YOUR INSTRUCTIONS: Every single entry that follows must be copied exactly.

INFORMATION PROVIDED:

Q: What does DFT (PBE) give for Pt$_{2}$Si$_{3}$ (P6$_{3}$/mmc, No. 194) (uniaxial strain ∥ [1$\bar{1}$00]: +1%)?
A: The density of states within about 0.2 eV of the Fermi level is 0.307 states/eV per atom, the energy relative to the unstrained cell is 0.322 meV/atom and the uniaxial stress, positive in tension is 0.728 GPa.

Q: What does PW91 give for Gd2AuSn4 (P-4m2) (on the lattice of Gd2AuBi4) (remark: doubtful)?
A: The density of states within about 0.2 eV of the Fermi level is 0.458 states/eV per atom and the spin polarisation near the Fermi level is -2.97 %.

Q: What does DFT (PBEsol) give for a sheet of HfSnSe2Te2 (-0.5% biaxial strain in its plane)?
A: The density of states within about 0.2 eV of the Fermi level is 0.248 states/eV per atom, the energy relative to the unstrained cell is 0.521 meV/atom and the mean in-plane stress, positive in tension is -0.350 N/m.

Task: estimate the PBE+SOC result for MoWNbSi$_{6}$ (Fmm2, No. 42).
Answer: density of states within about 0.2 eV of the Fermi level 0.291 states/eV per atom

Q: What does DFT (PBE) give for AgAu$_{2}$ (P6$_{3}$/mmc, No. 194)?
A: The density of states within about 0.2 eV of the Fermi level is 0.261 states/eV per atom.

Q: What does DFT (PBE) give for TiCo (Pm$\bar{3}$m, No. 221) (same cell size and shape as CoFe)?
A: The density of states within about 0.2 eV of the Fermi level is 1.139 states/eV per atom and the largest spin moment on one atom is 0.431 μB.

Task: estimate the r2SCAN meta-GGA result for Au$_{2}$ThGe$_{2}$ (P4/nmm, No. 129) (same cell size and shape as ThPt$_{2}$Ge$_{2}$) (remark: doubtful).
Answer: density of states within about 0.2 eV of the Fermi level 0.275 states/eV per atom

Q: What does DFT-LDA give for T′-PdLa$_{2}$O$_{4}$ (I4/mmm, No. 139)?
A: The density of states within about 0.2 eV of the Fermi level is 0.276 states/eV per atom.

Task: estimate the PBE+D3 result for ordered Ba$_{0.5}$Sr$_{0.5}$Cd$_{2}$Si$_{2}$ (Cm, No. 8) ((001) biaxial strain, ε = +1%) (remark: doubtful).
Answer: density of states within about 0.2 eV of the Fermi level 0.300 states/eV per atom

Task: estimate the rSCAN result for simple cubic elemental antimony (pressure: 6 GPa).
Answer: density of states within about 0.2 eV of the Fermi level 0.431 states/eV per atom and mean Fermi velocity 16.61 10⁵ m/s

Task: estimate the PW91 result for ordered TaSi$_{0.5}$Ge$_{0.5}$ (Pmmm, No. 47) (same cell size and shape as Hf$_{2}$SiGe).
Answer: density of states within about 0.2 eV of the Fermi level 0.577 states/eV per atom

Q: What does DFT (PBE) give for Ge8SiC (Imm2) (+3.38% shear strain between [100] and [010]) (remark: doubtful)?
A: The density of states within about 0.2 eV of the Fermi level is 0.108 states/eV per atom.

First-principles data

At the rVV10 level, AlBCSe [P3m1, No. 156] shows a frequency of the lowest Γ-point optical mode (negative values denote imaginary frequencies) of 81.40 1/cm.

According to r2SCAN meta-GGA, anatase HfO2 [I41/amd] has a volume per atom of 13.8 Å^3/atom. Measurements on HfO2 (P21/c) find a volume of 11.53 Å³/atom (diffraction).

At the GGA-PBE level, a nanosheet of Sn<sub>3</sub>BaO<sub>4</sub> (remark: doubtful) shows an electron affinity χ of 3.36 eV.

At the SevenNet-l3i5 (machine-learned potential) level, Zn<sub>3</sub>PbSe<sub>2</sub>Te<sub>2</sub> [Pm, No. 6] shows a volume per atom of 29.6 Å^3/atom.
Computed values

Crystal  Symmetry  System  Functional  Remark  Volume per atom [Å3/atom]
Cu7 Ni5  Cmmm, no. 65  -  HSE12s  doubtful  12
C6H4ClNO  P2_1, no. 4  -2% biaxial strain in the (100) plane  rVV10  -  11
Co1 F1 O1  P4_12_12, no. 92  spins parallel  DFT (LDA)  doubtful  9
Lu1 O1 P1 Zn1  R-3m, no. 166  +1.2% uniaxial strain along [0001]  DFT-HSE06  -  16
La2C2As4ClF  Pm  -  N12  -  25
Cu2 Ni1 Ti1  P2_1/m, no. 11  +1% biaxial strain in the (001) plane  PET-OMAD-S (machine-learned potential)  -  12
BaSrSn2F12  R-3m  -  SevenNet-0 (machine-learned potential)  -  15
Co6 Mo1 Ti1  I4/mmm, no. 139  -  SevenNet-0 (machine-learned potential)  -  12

TASK RESULT:
Q: What does DFT (PBE) give for Pt$_{2}$Si$_{3}$ (P6$_{3}$/mmc, No. 194) (uniaxial strain ∥ [1$\bar{1}$00]: +1%)?
A: The density of states within about 0.2 eV of the Fermi level is 0.307 states/eV per atom, the energy relative to the unstrained cell is 0.322 meV/atom and the uniaxial stress, positive in tension is 0.728 GPa.

Q: What does PW91 give for Gd2AuSn4 (P-4m2) (on the lattice of Gd2AuBi4) (remark: doubtful)?
A: The density of states within about 0.2 eV of the Fermi level is 0.458 states/eV per atom and the spin polarisation near the Fermi level is -2.97 %.

Q: What does DFT (PBEsol) give for a sheet of HfSnSe2Te2 (-0.5% biaxial strain in its plane)?
A: The density of states within about 0.2 eV of the Fermi level is 0.248 states/eV per atom, the energy relative to the unstrained cell is 0.521 meV/atom and the mean in-plane stress, positive in tension is -0.350 N/m.

Task: estimate the PBE+SOC result for MoWNbSi$_{6}$ (Fmm2, No. 42).
Answer: density of states within about 0.2 eV of the Fermi level 0.291 states/eV per atom

Q: What does DFT (PBE) give for AgAu$_{2}$ (P6$_{3}$/mmc, No. 194)?
A: The density of states within about 0.2 eV of the Fermi level is 0.261 states/eV per atom.

Q: What does DFT (PBE) give for TiCo (Pm$\bar{3}$m, No. 221) (same cell size and shape as CoFe)?
A: The density of states within about 0.2 eV of the Fermi level is 1.139 states/eV per atom and the largest spin moment on one atom is 0.431 μB.

Task: estimate the r2SCAN meta-GGA result for Au$_{2}$ThGe$_{2}$ (P4/nmm, No. 129) (same cell size and shape as ThPt$_{2}$Ge$_{2}$) (remark: doubtful).
Answer: density of states within about 0.2 eV of the Fermi level 0.275 states/eV per atom

Q: What does DFT-LDA give for T′-PdLa$_{2}$O$_{4}$ (I4/mmm, No. 139)?
A: The density of states within about 0.2 eV of the Fermi level is 0.276 states/eV per atom.

Task: estimate the PBE+D3 result for ordered Ba$_{0.5}$Sr$_{0.5}$Cd$_{2}$Si$_{2}$ (Cm, No. 8) ((001) biaxial strain, ε = +1%) (remark: doubtful).
Answer: density of states within about 0.2 eV of the Fermi level 0.300 states/eV per atom

Task: estimate the rSCAN result for simple cubic elemental antimony (pressure: 6 GPa).
Answer: density of states within about 0.2 eV of the Fermi level 0.431 states/eV per atom and mean Fermi velocity 16.61 10⁵ m/s

Task: estimate the PW91 result for ordered TaSi$_{0.5}$Ge$_{0.5}$ (Pmmm, No. 47) (same cell size and shape as Hf$_{2}$SiGe).
Answer: density of states within about 0.2 eV of the Fermi level 0.577 states/eV per atom

Q: What does DFT (PBE) give for Ge8SiC (Imm2) (+3.38% shear strain between [100] and [010]) (remark: doubtful)?
A: The density of states within about 0.2 eV of the Fermi level is 0.108 states/eV per atom.

First-principles data

At the rVV10 level, AlBCSe [P3m1, No. 156] shows a frequency of the lowest Γ-point optical mode (negative values denote imaginary frequencies) of 81.40 1/cm.

According to r2SCAN meta-GGA, anatase HfO2 [I41/amd] has a volume per atom of 13.8 Å^3/atom. Measurements on HfO2 (P21/c) find a volume of 11.53 Å³/atom (diffraction).

At the GGA-PBE level, a nanosheet of Sn<sub>3</sub>BaO<sub>4</sub> (remark: doubtful) shows an electron affinity χ of 3.36 eV.

At the SevenNet-l3i5 (machine-learned potential) level, Zn<sub>3</sub>PbSe<sub>2</sub>Te<sub>2</sub> [Pm, No. 6] shows a volume per atom of 29.6 Å^3/atom.
Computed values

Crystal  Symmetry  System  Functional  Remark  Volume per atom [Å3/atom]
Cu7 Ni5  Cmmm, no. 65  -  HSE12s  doubtful  12
C6H4ClNO  P2_1, no. 4  -2% biaxial strain in the (100) plane  rVV10  -  11
Co1 F1 O1  P4_12_12, no. 92  spins parallel  DFT (LDA)  doubtful  9
Lu1 O1 P1 Zn1  R-3m, no. 166  +1.2% uniaxial strain along [0001]  DFT-HSE06  -  16
La2C2As4ClF  Pm  -  N12  -  25
Cu2 Ni1 Ti1  P2_1/m, no. 11  +1% biaxial strain in the (001) plane  PET-OMAD-S (machine-learned potential)  -  12
BaSrSn2F12  R-3m  -  SevenNet-0 (machine-learned potential)  -  15
Co6 Mo1 Ti1  I4/mmm, no. 139  -  SevenNet-0 (machine-learned potential)  -  12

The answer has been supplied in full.